• [REQUIRED TASKS]:
**A.** Answer these questions from the blog post on incremental mapreduce with R, giving each answer on its own line marked like its question.
(i) Besides this page, where else does the post appear?
(ii) Views of what other software are said to be identical to the incremental Map Reduce Views?
(iii) What do the analysts use as part of their data analysis, even though they are not programmers?
**B.** Copy out every sentence in the blog post on incremental mapreduce with R that ends with a question mark.

April 16, 2012

Incremental Mapreduce for Analytics with R

[This post also appears on Dustin's github blog.]

I've been wanting to describe some of my work with using R to help me understand data I'm collecting in Couchbase Server because I find it quite interesting, useful and easy. However, it's been difficult for me to figure out a good starting point because I don't know who the audience would be. That is, finding the right set of assumptions to get going has been quite hard.

Last week, however, I spoke to a really awesome guy in a media company who had a specific question: “How can my analyists report on all the wonderful data I’m storing in Couchbase?” I dug deeper. Who are these analysts? What tools do they use?

the incremental Map Reduce Views are identical to Apache CouchDB views, so everything will also work with CouchDB

My Audience

Turns out, the analysists pretty close to what I would imagine. They often use some kind of data warehousing tools from Oracle that do all kinds of great magic, and then fall over really hard if you drift outside of bounds they’re comfortable with. This sounded like something I could ignore. But then he said something that gave me a pretty solid foothold. While they’re not programmers, they do use R as part of their data analysis.

• [PROVIDED DATA]:

1. BaSrOTe [P4/nmm]: r2SCAN+rVV10 occupation n_5p per Ba atom 5.9, barycentre of the filled part of the Ba 5p band referenced to the valence band edge E_v -11.96 eV, occupation n_2p per O atom 5.4, barycentre of the filled part of the O 2p band referenced to the valence band edge E_v -1.51 eV, occupation n_5s per Te atom 1.8, barycentre of the filled part of the Te 5s band referenced to the valence band edge E_v -9.31 eV
2. BaAg2AlF8 [P-1]: r²SCAN occupation n_2p per F atom 5.7, barycentre of the filled part of the F 2p band referenced to the valence band edge E_v -3.60 eV
3. LaAg2 [Imma]: r²SCAN occupation n_5d per La atom 2.3, centre of gravity of the occupied La 5d states with respect to the Fermi energy -2.01 eV, occupation n_4f per La atom 0.1, centre of gravity of the occupied La 4f states with respect to the Fermi energy -1.89 eV, occupation n_4d per Ag atom 9.8, centre of gravity of the occupied Ag 4d states with respect to the Fermi energy -5.09 eV
4. LuAgSe2 [P212121]: r²SCAN occupation n_4d per Ag atom 9.8, barycentre of the filled part of the Ag 4d band referenced to the valence band edge E_v -3.61 eV, occupation n_5d per Lu atom 1.9, occupation n_4f per Lu atom 14, barycentre of the filled part of the Lu 4f band referenced to the valence band edge E_v -5.03 eV, occupation n_4p per Se atom 4.8
5. Cu2AgAl [Pmmn]: r²SCAN occupation n_3d per Cu atom 9.8, centre of gravity of the occupied Cu 3d states with respect to the Fermi energy -3.22 eV, occupation n_4d per Ag atom 9.8, centre of gravity of the occupied Ag 4d states with respect to the Fermi energy -5.79 eV, occupation n_3p per Al atom 2.8, centre of gravity of the occupied Al 3p states with respect to the Fermi energy -3.78 eV
6. GaAl7N8 [Cm]: r²SCAN occupation n_2p per N atom 4.6, barycentre of the filled part of the N 2p band referenced to the valence band edge E_v -2.36 eV
7. YScNi [P21/m]: r²SCAN occupation n_4d per Y atom 2.2, centre of gravity of the occupied Y 4d states with respect to the Fermi energy -1.52 eV, occupation n_3d per Sc atom 1.9, centre of gravity of the occupied Sc 3d states with respect to the Fermi energy -1.38 eV, occupation n_3d per Ni atom 8.9, centre of gravity of the occupied Ni 3d states with respect to the Fermi energy -1.96 eV
8. KLi2SbI6 [R-3]: r2SCAN+rVV10 occupation n_3p per K atom 6.0, barycentre of the filled part of the K 3p band referenced to the valence band edge E_v -13.16 eV, occupation n_5s per Sb atom 2.0, barycentre of the filled part of the Sb 5s band referenced to the valence band edge E_v -7.90 eV, occupation n_5p per Sb atom 2.4, occupation n_5p per I atom 5.5
9. Hf2TaMn3 [P63/mmc]: r²SCAN occupation n_5d per Hf atom 3.1, centre of gravity of the occupied Hf 5d states with respect to the Fermi energy -1.80 eV, occupation n_5d per Ta atom 4.3, centre of gravity of the occupied Ta 5d states with respect to the Fermi energy -1.87 eV, occupation n_3d per Mn atom 5.7, centre of gravity of the occupied Mn 3d states with respect to the Fermi energy -2.37 eV
10. Tl2SiSeS2 [P-1]: r2SCAN+rVV10 occupation n_3p per S atom 4.6, barycentre of the filled part of the S 3p band referenced to the valence band edge E_v -2.83 eV
11. C18H22N4O6 [P-1]: r2SCAN+rVV10 occupation n_2p per C atom 2.7, barycentre of the filled part of the C 2p band referenced to the valence band edge E_v -4.80 eV, occupation n_1s per H atom 0.7, barycentre of the filled part of the H 1s band referenced to the valence band edge E_v -5.58 eV, occupation n_2p per O atom 4.7, barycentre of the filled part of the O 2p band referenced to the valence band edge E_v -3.11 eV
12. LaIrC2 [Cc]: r²SCAN occupation n_5d per La atom 1.8, centre of gravity of the occupied La 5d states with respect to the Fermi energy -3.79 eV, occupation n_4f per La atom 0.2, centre of gravity of the occupied La 4f states with respect to the Fermi energy -2.38 eV, occupation n_5d per Ir atom 7.7, centre of gravity of the occupied Ir 5d states with respect to the Fermi energy -3.31 eV
13. RbBiMnTe3 [P21/m]: r2SCAN+rVV10 occupation n_4p per Rb atom 6.0, barycentre of the filled part of the Rb 4p band referenced to the valence band edge E_v -11.03 eV, occupation n_6s per Bi atom 2.0, barycentre of the filled part of the Bi 6s band referenced to the valence band edge E_v -10.29 eV, occupation n_6p per Bi atom 2.5, occupation n_3d per Mn atom 5.4
14. Cs3PaU2As6 [C2/m]: r2SCAN+rVV10 occupation n_5f per U atom 2.8, barycentre of the filled part of the U 5f band referenced to the valence band edge E_v -0.52 eV, occupation n_4s per As atom 1.5, barycentre of the filled part of the As 4s band referenced to the valence band edge E_v -9.36 eV, occupation n_4p per As atom 3.7, barycentre of the filled part of the As 4p band referenced to the valence band edge E_v -1.34 eV
15. C7H16N6O3 [P-1]: r2SCAN+rVV10 occupation n_2p per N atom 3.6, barycentre of the filled part of the N 2p band referenced to the valence band edge E_v -5.54 eV
16. Y2TeO6 [P321]: r²SCAN occupation n_4d per Y atom 1.1, barycentre of the filled part of the Y 4d band referenced to the valence band edge E_v -2.42 eV, occupation n_5s per Te atom 0.7, barycentre of the filled part of the Te 5s band referenced to the valence band edge E_v -8.68 eV, occupation n_5p per Te atom 1.2, barycentre of the filled part of the Te 5p band referenced to the valence band edge E_v -4.87 eV
17. PdCrS2 [P63/mmc]: r²SCAN occupation n_4d per Pd atom 9.2, centre of gravity of the occupied Pd 4d states with respect to the Fermi energy -2.26 eV, occupation n_3d per Cr atom 5.0, centre of gravity of the occupied Cr 3d states with respect to the Fermi energy -2.96 eV, occupation n_3p per S atom 4.4, centre of gravity of the occupied S 3p states with respect to the Fermi energy -4.55 eV
18. CaCu2GaAl [P4/nmm]: r²SCAN occupation n_3p per Al atom 2.8, centre of gravity of the occupied Al 3p states with respect to the Fermi energy -2.44 eV
19. TaTe2 [R-3m]: r2SCAN+rVV10 occupation n_5d per Ta atom 4.1, centre of gravity of the occupied Ta 5d states with respect to the Fermi energy -2.84 eV, occupation n_5s per Te atom 1.8, centre of gravity of the occupied Te 5s states with respect to the Fermi energy -11.67 eV, occupation n_5p per Te atom 4.2, centre of gravity of the occupied Te 5p states with respect to the Fermi energy -3.38 eV
20. CsMoF5 [C2/c]: r2SCAN+U occupation n_5p per Cs atom 6.0, barycentre of the filled part of the Cs 5p band referenced to the valence band edge E_v -6.09 eV, occupation n_4d per Mo atom 3.4, barycentre of the filled part of the Mo 4d band referenced to the valence band edge E_v -3.58 eV, occupation n_2p per F atom 5.6, barycentre of the filled part of the F 2p band referenced to the valence band edge E_v -3.91 eV
21. ZnSeO3 [Pbca]: r²SCAN occupation n_3d per Zn atom 9.9, barycentre of the filled part of the Zn 3d band referenced to the valence band edge E_v -4.20 eV, occupation n_4p per Se atom 2.1, barycentre of the filled part of the Se 4p band referenced to the valence band edge E_v -4.69 eV, occupation n_2p per O atom 5.0, barycentre of the filled part of the O 2p band referenced to the valence band edge E_v -2.79 eV
22. KAgTiTe3 [P21/m]: r2SCAN+rVV10 occupation n_3p per K atom 6.0, barycentre of the filled part of the K 3p band referenced to the valence band edge E_v -14.59 eV, occupation n_4d per Ag atom 9.9, barycentre of the filled part of the Ag 4d band referenced to the valence band edge E_v -4.88 eV, occupation n_3d per Ti atom 2.7, barycentre of the filled part of the Ti 3d band referenced to the valence band edge E_v -2.39 eV
23. BiZn2ScO6 [R3]: r²SCAN occupation n_6s per Bi atom 1.0, barycentre of the filled part of the Bi 6s band referenced to the valence band edge E_v -8.88 eV, occupation n_6p per Bi atom 1.1, barycentre of the filled part of the Bi 6p band referenced to the valence band edge E_v -4.23 eV, occupation n_3d per Zn atom 9.9, barycentre of the filled part of the Zn 3d band referenced to the valence band edge E_v -4.19 eV
24. Rb4PuF10 [C2/m]: r2SCAN+U occupation n_4p per Rb atom 6.0, barycentre of the filled part of the Rb 4p band referenced to the valence band edge E_v -6.86 eV, occupation n_6d per Pu atom 1.2, barycentre of the filled part of the Pu 6d band referenced to the valence band edge E_v -2.61 eV, occupation n_5f per Pu atom 4.4, barycentre of the filled part of the Pu 5f band referenced to the valence band edge E_v -1.10 eV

Q: What does vdW-DF3-opt1 give for Sr₆AgIn (C2/m)?
A: The density of states within about 0.4 eV of the Fermi level is 1.002 states/eV per atom.

Task: estimate the DFT-HSE06 result for a Se_W× center (site 1 of 3) in W₃ReS₄Se₄ (Pmm2) (supercell size: 24 atoms).
Answer: density of states within about 0.4 eV of the Fermi level 0.270 states/eV per atom, spin polarisation near the Fermi level 5.19 %, net spin moment of the cell 0.719 μB and largest spin moment on one atom 0.372 μB

Q: What does HSEsol give for a Ti_Sc center (site 2 of 2) in Sc₆AsS₅ (C2/m) (16.7% Ti-doped)?
A: The density of states within about 0.4 eV of the Fermi level is 0.293 states/eV per atom.

Q: What does BEEF-vdW give for a Cu_Al× center (site 1 of 7) in Pt₄CuAl₇ (R3m) (supercell size: 48 atoms)?
A: The density of states within about 0.4 eV of the Fermi level is 0.389 states/eV per atom.

Q: What does DFT-HSE06 give for a Ge_Rh× center (site 2 of 3) in Sr₂MgRh₄Ge₃ (P4̄m2) (supercell size: 30 atoms)?
A: The density of states within about 0.4 eV of the Fermi level is 0.358 states/eV per atom.

Task: estimate the r²SCAN+SOC result for an In_Si center (site 1 of 2) in HfWSi₂C₄ (P3m1) (1/8 substitution).
Answer: density of states within about 0.4 eV of the Fermi level 0.322 states/eV per atom

Q: What does DFT-r2SCAN give for a V_Ru× center in Nb₂MoRu (P4/mmm) (supercell size: 32 atoms)?
A: The density of states within about 0.4 eV of the Fermi level is 0.500 states/eV per atom.

Q: What does r²SCAN-L give for CuAl2-type dichromium boride?
A: The density of states within about 0.4 eV of the Fermi level is 0.826 states/eV per atom.

Q: What does DFT-HSE06 give for Zn substituting for Ga in Nb2GaN (P63/mmc) (25% Zn)?
A: The density of states within about 0.4 eV of the Fermi level is 0.382 states/eV per atom.

Task: estimate the r²SCAN+rVV10 result for a Ni_Ag center (site 2 of 3) in Ag₅Cu₄ (C2/m) (1/20 substitution).
Answer: density of states within about 0.4 eV of the Fermi level 0.317 states/eV per atom

Task: estimate the HSE12s result for a V_Ga× center (site 2 of 3) in Ca₅Ga₃ (Fmmm) (supercell size: 32 atoms) (remark: doubtful: the average over energy may be far from the value at the Fermi level itself, and can even change the other way).
Answer: density of states within about 0.4 eV of the Fermi level 0.615 states/eV per atom

Task: estimate the DFT-r2SCAN result for MoRu₄Co₃ (Cmm2).
Answer: density of states within about 0.4 eV of the Fermi level 0.979 states/eV per atom, spin polarisation near the Fermi level -7.48 % and largest spin moment on one atom 1.480 μB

• [TASK ANSWERS]:
**A.**
(i) Dustin's github blog.
(ii) Apache CouchDB.
(iii) R.

**B.**
“How can my analyists report on all the wonderful data I’m storing in Couchbase?”
Who are these analysts?
What tools do they use?